My son is reorganizing his garage, turning it into usable work space. He’s doing a beautiful job, designing and building shelving units and cabinets. To make room for reorganization, he needed to move some stuff to a storage shed, but first the shed needed to be emptied. So he brought me several crates full of old papers to sort through.
Paring the mass seemed easy at first, tossing stuff I should have tossed decades ago, like notes from college courses “Appreciation of the Dance,” and “Introduction to Linguistics.” One crate stalled my progress, however.

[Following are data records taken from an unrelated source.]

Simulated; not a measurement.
{"formula": "RaNH", "space_group": "I4mm", "property": "effective masses", "method": {"name": "r²SCAN without spin–orbit coupling or phonons, as the bare bands' conductivity masses, averaged over each edge's carriers at 300 K", "program": "The DFT code and BoltzTraP2 26.3.1", "known_error": "In our tests against HSE06 with spin–orbit coupling, r²SCAN's mean masses were 8% off for the electrons of 12 semiconductors and 13% off for the holes of nine, which were mostly too light."}, "notes": ["A carrier's mass is the harmonic mean over directions.", "The distance to the next band is the least at one k-point, among the states within 0.1 eV of the edge.", "Spin–orbit coupling on its heavy atoms can change the masses markedly.", "Coordinates of k are in the reciprocal axes of the conventional cell.", "The remaining notes are on the crystal's structure and ground state.", "Nearly all the compounds of Ra from which the hull is built are copies of like elements' compounds, so a missing competing phase is likelier than usual.", "The gap in r²SCAN is typically 20 to 30% too narrow, by our tests."], "structure": {"cell": {"a": 4.194, "c": 6.555}, "sites": [["Ra", "2a", 0, 0, 0], ["N", "2a", 0, 0, 0.4012], ["H", "2a", 0, 0, 0.5592]], "relaxed_in": "r²SCAN", "starting_structure": "a guess, made by putting other elements into another crystal's structure, with its cell estimated from like compounds, by learned potentials and a fit to DFT's volumes"}, "values": {"electron_mass_mₑ": 0.27, "electron_masses_by_direction_mₑ": {"in the ab plane": 0.27, "along c": 0.25}, "electron_density_of_states_mass_mₑ": 0.26, "effective_density_of_conduction_states_at_300_K_per_cm3": 3.3e+18, "conduction_bottom_at": "Γ", "distance_to_the_next_conduction_band_eV": 2.54, "hole_mass_mₑ": 0.93, "hole_masses_by_direction_mₑ": {"in the ab plane": 0.76, "along c": 1.7}, "hole_density_of_states_mass_mₑ": 2.4, "effective_density_of_valence_states_at_300_K_per_cm3": 9.1e+19, "valence_top_at": "zone-boundary point k = (0.5, 0.5, 0)", "distance_to_the_next_valence_band_eV": 0.0}, "ground_state": {"method": "r²SCAN", "program": "dft", "energy_above_hull_meV_per_atom": 0, "magnetic_order": "none"}, "run_times": {"this_property": ["r²SCAN single point with band energies, 6 runs (3 atoms, 144 k-points): from 3 s (bands at 16 k-points) to 9 s (bands at 252 k-points) on 4 vCPUs (Intel Xeon), summing to 45 s.", "BoltzTraP2, band interpolation and Boltzmann transport (3 atoms, 3 bands, 604 irreducible k-points): 46 s on 4 vCPUs (Intel Xeon).", "Together these used 6.1 vCPU-minutes."]}}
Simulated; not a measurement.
{"formula": "SrCd2Ga2", "space_group": "I4/mmm", "property": "relaxed structure and formation energy", "method": {"name": "r²SCAN", "program": "dft", "known_error": "On alloys and other crystals with few anions or none in our tests, it missed measured formation enthalpies by 0.05 eV per atom and volumes by 1.5% on average. Its competing phases and elements may have used one too. Put on one zero, their energies agreed within 0.13 meV per atom in nine of ten, but about one magnetic run in fifty ended in another state."}, "notes": ["A learned potential took the relaxation's first steps, and DFT finished it. No distortion of lower symmetry was looked for, except any that an order of spins or orbitals brings, so the crystal may be unstable against one.", "The hull is built from a list of measured and predicted phases of these elements, in the same method. Most of those were relaxed by a learned potential and then loosely by DFT, which in a few left the potential's cell as it was.", "The states at the Fermi level are averaged over about 0.1 eV.", "Our list of phases has no other structure of this formula, so none was compared."], "values": {"formation_energy_eV_per_atom": -0.408, "energy_above_hull_meV_per_atom": 0, "cohesive_energy_eV_per_atom": 2.33, "band_gap_eV": 0.0, "states_at_fermi_level_per_eV_per_atom": 0.32, "unenhanced_sommerfeld_coefficient_mJ_per_K2_per_mol_of_atoms": 0.76, "density_g_per_cm3": 6.41, "volume_Å3_per_atom": 23.4, "magnetic_order": "none", "dimensions_of_bonding": 3, "is_polar": false, "nearest_neighbours_Å": {"Ga–Ga": 2.48, "Cd–Ga": 2.78, "Sr–Ga": 3.44}, "neighbours": {"Sr": "8 Ga at 3.44 Å and 8 Cd at 3.63 Å", "Cd": "4 Ga at 2.78 Å, 4 Cd at 3.21 Å and 4 Sr at 3.63 Å [distorted cuboctahedron]", "Ga": "1 Ga at 2.48 Å, 4 Cd at 2.78 Å and 4 Sr at 3.44 Å"}, "lowest_mixture_of_other_formulas": [{"formula": "SrCd11", "space_group": "Pm-3m", "share_of_atoms": 0.436, "formation_energy_eV_per_atom": -0.17, "structure_is_by_analogy": true}, {"formula": "SrGa2", "space_group": "P6/mmm", "share_of_atoms": 0.382, "formation_energy_eV_per_atom": -0.602, "structure_is_from": "the Materials Project"}, {"formula": "SrGa4", "space_group": "I4/mmm", "share_of_atoms": 0.182, "formation_energy_eV_per_atom": -0.479, "structure_is_from": "the Materials Project"}], "energy_above_that_mixture_meV_per_atom": -17}, "structure": {"cell": {"a": 4.54, "c": 11.35}, "sites": [["Sr", "2a", 0, 0, 0], ["Cd", "4d", 0, 0.5, 0.25], ["Ga", "4e", 0, 0, 0.3906]], "relaxed_in": "r²SCAN", "before_relaxation": {"source": "a calculated one from the Materials Project", "space_group": "I4/mmm", "cell": {"a": 4.529, "c": 11.425}, "sites": [["Sr", "2a", 0, 0, 0], ["Cd", "4d", 0, 0.5, 0.25], ["Ga", "4e", 0, 0, 0.3914]]}}, "notes_on_the_results": {"notes": ["The formation energy is relative to fcc Sr (ferromagnetic in r²SCAN, unlike the real metal; the moments lower it by about 8 meV per atom), hcp Cd and α-Ga.", "The relaxed crystal is itself among the listed phases, one from the Materials Project, and the Materials Project or the COD lists a sample in its space group.", "No lower state came from starting with parallel spins."]}, "run_times": {"relaxation_and_ground_state": ["r²SCAN single point, 5 runs (5 atoms): from 7 s (75 k-points, spin-polarised) to 13 s (864 k-points) on 4 vCPUs (AMD EPYC), summing to 45 s.", "r²SCAN relaxation (5 atoms, 400 k-points, 5 steps): 14 s on 4 vCPUs (AMD EPYC).", "r²SCAN single point with band energies (5 atoms, 400 k-points, bands at 153 k-points): 17 s on 4 vCPUs (AMD EPYC).", "Together these used 5.1 vCPU-minutes."]}}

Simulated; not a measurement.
{"defect": "Al in place of Ti", "place": "in the electrode's outer plane at interface 1", "stack": "monoclinic HfO₂(010) between TiN(001) electrodes with 3.7 more O per nm²", "series": ["The electrode's outermost Ti site at interface 1, in a stack of monoclinic HfO₂(010) between TiN(001) electrodes with 3.7 more O per nm², by what takes it", "Al in place of Ti, in a stack of monoclinic HfO₂(010) between TiN(001) electrodes with 3.7 more O per nm², by its depth"], "model": "The clean cell has 296 atoms and an area of 107 Å², with sides of 10.6 and 10.7 Å. It repeats the electrode and the oxide with no vacuum, so it's a shorted capacitor with two interfaces, whose outer planes of metal are 21.8 Å apart. The electrode is 5 atomic planes of rock-salt TiN(001). It's strained by +2.5% and −3.0% in the plane, to fit the oxide, which has r²SCAN's lattice. The oxide has 4 O atoms beyond its formula for each interface. From interface 1 to 2, its planes of 8 cations have 12, 16, 16, 16, 16, 16, 16 and 12 O atoms before, between and after them. The learned potential PET-MAD annealed its faces from 2200 K, with springs that kept the electrode whole and the layers from mixing. r²SCAN took the lowest of 3 such stacks, tried 14 local disturbances on it (none of the last round lowered it by over 0.06 eV), and relaxed its atoms and period. It is one model, and a real interface has many structures. This clean stack has a second structure of the same energy, which a defect can set off, and which raises the barrier by about 0.05 eV.", "method": "Plane-wave PAW DFT, with waves that fade out about a cutoff of 510 eV and end at 561, a shifted 2×2×1 k-mesh and 0.2 eV of Gaussian smearing, extrapolated to none. The meta-GGA r²SCAN relaxed all the atoms. The screened hybrid HSE06, the meta-GGA LAK and the GGA PBEsol are single points on its structures. Each functional's last run had a search for lower electronic states, and a free spin unless a note says otherwise. A hybrid gives the oxide the widest gap of these, and is the least suited to the metal. The learned potential PET-MAD relaxed 11 starts at this site. r²SCAN relaxed 2 of the resulting forms. Before r²SCAN's lowest form was chosen, another learned potential relaxed 64 distortions of the best so far, which gave no new form to try. The lattice is the clean stack's. Every formation energy includes r²SCAN's step to a 4×4×1 mesh, which is −0.04 eV. The oxide's band edges are its bulk's in the same functional, lined up by the potential at its inner atoms. The cell is neutral, so any charge on the defect comes from the electrodes, whose Fermi level sets it. Every value is for this cell's 9.4 × 10¹³ defects per cm², with no correction to a lone defect. Inside the oxide that density favours smaller charges, lowers a positive defect's levels and raises a negative one's. No value has vibrations or temperature.", "known_errors": "Against 10 measured barriers for electrons, in stacks with stoichiometric interfaces, HSE06 was 1.34 eV off on average (42% of their size), mostly too low. That failed our check, as it did no better between like cases than predicting no change. Against 8 measured barriers for electrons, in stacks with oxidised interfaces, HSE06 was 0.80 eV off on average (25% of their size), mostly too low. That failed our check, as it did no better between like cases than predicting no change. A defect's shift of the barrier had the measured sign in 9 of 9 cases in HSE06, as a median over sites, though 7 of those medians were under 0.1 eV. No formation energy or size of a shift was checked. Where this model's barriers differ from a real gate's, a defect inside the oxide can take another charge there, and its energy differs by about its charge times that. In r²SCAN, doubling the cell's area (at one k-point) lowered the formation energies of charged defects inside the oxide by 0.07 to 0.21 eV in HfO₂ (four cases, averaging 3.5% of their mean size) and by 0.4 to 0.5 eV in SiO₂ (three, 23%). It moved two in amorphous Al₂O₃ by −0.1 and +0.7 eV, the second of which had rebuilt the small cell's glass, and two at an interface by up to 0.06 eV. A harder search, from other random starts, agreed within 0.02 eV in 22 of 23 sampled cases, and lowered one O vacancy in a glass by 1.4 eV (23%). Both used only PET-MAD. Further starts from another learned potential lowered 5 of 50 cases by over 0.1 eV, by a median of 0.4 eV (19%) and up to 4.8, and the method says whether this case had those. No search annealed, so a lower form can still be missed, above all in a glass.", "conventions": "A formation energy exchanges atoms with fcc Al and hcp Ti. A solid element has its r²SCAN structure and no spin, and a hybrid's energy for a metal is a doubtful zero. Edges and peaks count from the Fermi level, and the near atoms' places from the defect, with z rising through the oxide from interface 1 to 2. The barrier runs from the Fermi level to the oxide's conduction edge. The bands' shift fades towards a far electrode because the two are shorted. The barrier's shift follows that of the bands back to the nearer interface, and a positive one raises the electrode's effective work function.", "the_site_in_the_clean_stack_in_r²SCAN": [{"atom": "Ti118", "bonds_angstrom": ["O 1.98", "N 2.06", "N 2.08", "N 2.12", "N 2.15", "N 2.19"], "bader_charge": 2.02}], "formation_energy_eV": {"HSE06": 1.41, "LAK": 1.39, "r²SCAN": 1.42, "PBEsol": 1.55}, "electron_barrier_of_the_clean_interface_eV": {"HSE06": 1.96, "LAK": 1.81, "r²SCAN": 1.71, "PBEsol": 1.47}, "shift_of_that_barrier_eV": {"HSE06": 0.0, "LAK": 0.0, "r²SCAN": 0.0, "PBEsol": 0.0}, "agreement_of_the_functionals": {"formation_energy": "the same sign in all, with a spread of 0.16 eV, or 11% of its mean size", "shift_of_the_barrier": "within 0.02 eV of zero in all, with a spread of 0.00 eV"}, "relaxed_structure": {"r²SCAN": {"bonds_angstrom": {"Al297": {"O123": 1.84, "N102": 2.03, "N106": 2.03, "N107": 2.08, "N116": 2.18, "N88": 2.28}}, "largest_move_of_a_host_atom_angstrom": {"within 5 Å": 0.06, "beyond": 0.02}, "near_atoms_angstrom": {"Al297": [0.0, 0.0, 0.0], "O123": [0.26, 0.0, 1.82], "N102": [1.95, -0.48, -0.29], "N106": [0.21, 2.01, -0.26], "N107": [-2.05, 0.27, -0.23], "N116": [-0.36, -2.14, -0.2], "N88": [-0.07, -0.1, -2.27], "Ti105": [2.33, 1.68, -0.14], "Ti119": [-2.33, -1.77, -0.03], "Ti111": [-1.89, 2.35, -0.13], "Ti91": [0.23, 2.0, -2.33], "Ti87": [1.96, -0.5, -2.33], "Ti114": [1.63, -2.68, -0.14], "Ti92": [-2.11, 0.28, -2.32], "Ti95": [-0.39, -2.19, -2.32], "Hf130": [-0.19, -1.79, 2.7], "O292": [-2.13, -2.01, 1.89]}}}, "other_minima_without_the_electronic_search": {"r²SCAN": [{"eV_higher": 0.88, "bonded_to": "two N, two O and one Ti"}]}, "electrons": {"HSE06": {"oxide_edges_nearest_the_defect_in_the_clean_stack_eV": {"valence": -3.72, "conduction": 1.96}, "bader_charges": {"Al297": 2.53, "O123": -1.49, "N102": -1.83, "N106": -1.85, "N107": -1.83, "N116": -1.83, "N88": -1.88}, "their_changes_from_the_clean_stack": {"O123": -0.14, "N102": -0.13, "N106": -0.13, "N107": -0.11, "N116": -0.08, "N88": -0.03}, "spin_on_the_near_atoms_muB": 0.0, "shift_of_the_oxide's_bands_eV_by_distance_from_that_interface": {"4 Å": 0.0, "8 Å": -0.01, "11 Å": -0.01, "14 Å": -0.01, "17 Å": -0.01}}, "LAK": {"oxide_edges_nearest_the_defect_in_the_clean_stack_eV": {"valence": -2.99, "conduction": 1.81}, "bader_charges": {"Al297": 2.55, "O123": -1.49, "N102": -1.84, "N106": -1.86, "N107": -1.84, "N116": -1.84, "N88": -1.9}, "their_changes_from_the_clean_stack": {"O123": -0.15, "N102": -0.13, "N106": -0.13, "N107": -0.11, "N116": -0.08, "N88": -0.03}, "spin_on_the_near_atoms_muB": 0.0, "shift_of_the_oxide's_bands_eV_by_distance_from_that_interface": {"4 Å": 0.0, "8 Å": -0.01, "11 Å": -0.01, "14 Å": -0.01, "17 Å": -0.01}}, "r²SCAN": {"oxide_edges_nearest_the_defect_in_the_clean_stack_eV": {"valence": -2.87, "conduction": 1.71}, "bader_charges": {"Al297": 2.54, "O123": -1.47, "N102": -1.79, "N106": -1.81, "N107": -1.8, "N116": -1.8, "N88": -1.84}, "their_changes_from_the_clean_stack": {"O123": -0.15, "N102": -0.14, "N106": -0.14, "N107": -0.12, "N116": -0.09, "N88": -0.03}, "spin_on_the_near_atoms_muB": 0.0, "shift_of_the_oxide's_bands_eV_by_distance_from_that_interface": {"4 Å": 0.0, "8 Å": -0.01, "11 Å": -0.01, "14 Å": -0.01, "17 Å": -0.01}}, "PBEsol": {"oxide_edges_nearest_the_defect_in_the_clean_stack_eV": {"valence": -2.5, "conduction": 1.47}, "bader_charges": {"Al297": 2.48, "O123": -1.42, "N102": -1.71, "N106": -1.73, "N107": -1.71, "N116": -1.71, "N88": -1.75}, "their_changes_from_the_clean_stack": {"O123": -0.16, "N102": -0.15, "N106": -0.15, "N107": -0.13, "N116": -0.09, "N88": -0.04}, "spin_on_the_near_atoms_muB": 0.0, "shift_of_the_oxide's_bands_eV_by_distance_from_that_interface": {"4 Å": 0.0, "8 Å": -0.01, "11 Å": -0.01, "14 Å": -0.01, "17 Å": -0.01}}}, "run_times": ["search of the defect's forms with the learned potential PET-MAD (296 atoms): 254 s on 16 vCPUs (AMD EPYC).", "relaxation with r²SCAN, 3 runs (296 atoms): 136 to 338 s each on 16 vCPUs (AMD EPYC).", "single point with r²SCAN, 4 runs (296 atoms): 256 to 941 s each on 32 vCPUs (AMD EPYC).", "relaxations with a learned potential, and not DFT (296 atoms): 10 s on one shared H100.", "single point with HSE06, 2 runs (296 atoms): 221 to 254 s each on one H100.", "single point with LAK, 2 runs (296 atoms): 731 to 899 s each on 32 vCPUs (AMD EPYC).", "single point with PBEsol, 2 runs (296 atoms): 474 to 554 s each on 32 vCPUs (AMD EPYC)."]}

At first I was tempted to tip the whole thing into a dumpster. After all, the information it contains is decades out-of-date. But glancing at file folder tabs made me remember why I started collecting this info: I wanted to do something to help this planet remain a good place to live. If I knew the information, maybe I could pass it along in entertaining stories that gave teens a grasp of the issue.
Of all the issues I could have chosen, for some reason I settled on the nuclear power industry and the cumulative radioactive contamination of our planet.
Dump the crate, right?The subject’s so dry. The newsletters and magazine articles and notes are decades old, so far out-of-date that it’s probably worthless. But, funny thing, the same week my son dropped off the crates, I saw a small article in the newspaper:
Diablo Canyon Nuclear Power Plant is applying to be re-licensed.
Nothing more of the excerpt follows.